A 12-year-old seeks revenge after his father is murdered.
It seems that every great hero’s origin story begins with unthinkable trauma, and Nnamdimma “Nnamdi” Icheteka’s beginning is no different. A year after his father, the police chief of Kaleria, is gunned down, Nnamdi chases a figure through his town and is gifted a mysterious Ikenga—which means “place of strength” in Igbo—totem that gives him superpowers and guides him through different, herculean tasks to discover his father’s killer. Set in a small province in Southeastern Nigeria, Okorafor’s tale features an eclectic cast of villains—whose curious quirks and storied names don’t make them any less lethal—and literal ride-or-die friendships that are tested by Nnamdi’s ongoing struggles to control his powers.
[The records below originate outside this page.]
DFT results

atomic H coadsorbed with 1.3 preadsorbed C6H6 per nm² on Ru(0001), 1.59 nm² surface supercell by r2SCAN+rVV10//rev-vdW-DF2 (remark: the same calculation in rev-vdW-DF2 missed its lab check on clean surfaces; the clean surface's cell may differ in width) => change in adsorption energy from the clean surface (positive if weaker) -0.01 eV
Mo(CO)2 on O/Mo(110) at an O precoverage of 11.4 atoms/nm², 1.75 nm² surface supercell by rev-vdW-DF2 (remark: this method missed its lab check on clean surfaces; the layer has a lower arrangement that the search missed; the clean surface's cell may differ in width) => change in adsorption energy from the clean surface (positive if weaker) 2.00 eV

{"compound": "SrLuCuS3", "space_group": "Cmcm", "method": "r2SCAN+rVV10", "volume per atom [Å3/atom]": 20.7, "observed": "volume = 21.15 Å³/atom (298 K, diffraction)"}
{"compound": "Si4BiAs5", "space_group": "P-3m1, No. 164", "method": "r2SCAN+rVV10", "G-modulus [GPa]": 24, "modulus of elasticity in tension [GPa]": 58}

Computed values

rocksalt RbBr
functional: HSE06@PBE
calculated smallest direct gap: 5.474 eV
expt.: band gap = 7.2 eV (NaCl structure)

ZnTe (space group F-43m)
functional: HSE06@PBE
calculated smallest direct gap: 2.202 eV
expt.: band gap = 2.26 eV

rock-salt CaSe (space group Fm-3m), at 1.5 GPa
functional: GW (G0W0 from PBE)
calculated smallest direct gap: 4.555 eV
expt.: CaSe (Fm-3m) at ambient pressure: smallest direct gap = 4.9 eV (at an unstated temperature)

ZnO
functional: WC
calculated smallest direct gap: 0.711 eV
expt.: band gap = 3.37 eV (300 K)

hexagonal diamond Si (space group P63/mmc), at 4 GPa
functional: SCC-DFTB (tight binding)
calculated smallest direct gap: 1.665 eV
expt.: Si (Fd-3m) at ambient pressure: smallest direct gap = 3.4 eV (298 K, at Γ)

cubic CdSe (space group F-43m), at 2 GPa
functional: GLLB-SC
calculated smallest direct gap: 1.546 eV
expt.: CdSe (zincblende, F-43m) at ambient pressure: band gap = 1.7 eV (300 K)

pyrite FeS2 (space group Pa-3), at 20 GPa
functional: HSE06
calculated smallest direct gap: 1.715 eV

Ca2PBr (space group R-3m)
functional: HSE06@PBE
calculated smallest direct gap: 2.718 eV

cubic BAs (space group F-43m), at 5 GPa
functional: HSE06@PBE
calculated smallest direct gap: 4.142 eV
expt.: BAs (zinc blende, F-43m) at ambient pressure: smallest direct gap = 4.12 eV (300 K, spectroscopic ellipsometry)

SrCP2 (space group R-3m)
functional: r2SCAN
calculated smallest direct gap: 1.173 eV

wurtzite MgTe
functional: HSE06@PBE
calculated smallest direct gap: 3.279 eV
expt.: band gap = 3.49 eV (β, wurtzite, direct)

C (space group Fd-3m)
functional: PBE0@PBE
calculated smallest direct gap: 7.635 eV
expt.: smallest direct gap = 7.02 eV (diamond, single crystal, 295 K, reflectance)

GaP
functional: HSE06@PBE
calculated smallest direct gap: 2.790 eV
expt.: smallest direct gap = 2.8 eV (zincblende, 0 K)

Ti2Pt2GeSi (space group P-4m2)
functional: GW (G0W0 from PBEsol)
calculated smallest direct gap: 1.296 eV

antifluorite K2S, at 4 GPa
functional: GW (G0W0 from PBE)
calculated smallest direct gap: 4.963 eV

ScInGaN3 (space group P3m1), +1.5% biaxial strain in the (0001) plane
functional: HSE06
calculated smallest direct gap: 2.881 eV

She creates a believable, flawed superhero who, even when he transforms, is still very much a 12-year-old boy: confused, scared and frustrated about why his path seems to be particularly difficult; his best friend, Chioma, has this sage life advice: “It’s not about the answers to a riddle; it’s about what you learn by solving it.” Okorafor’s thoughtful mixing of West African traditional religions with Christian beliefs flows easily throughout the narrative alongside her regular inclusion of Igbo greetings and phrasings, although the actual story pacing can be slow and uneven.
A memorable middle-grade murder mystery that’s darkly humorous in some places and delightfully creepy in others.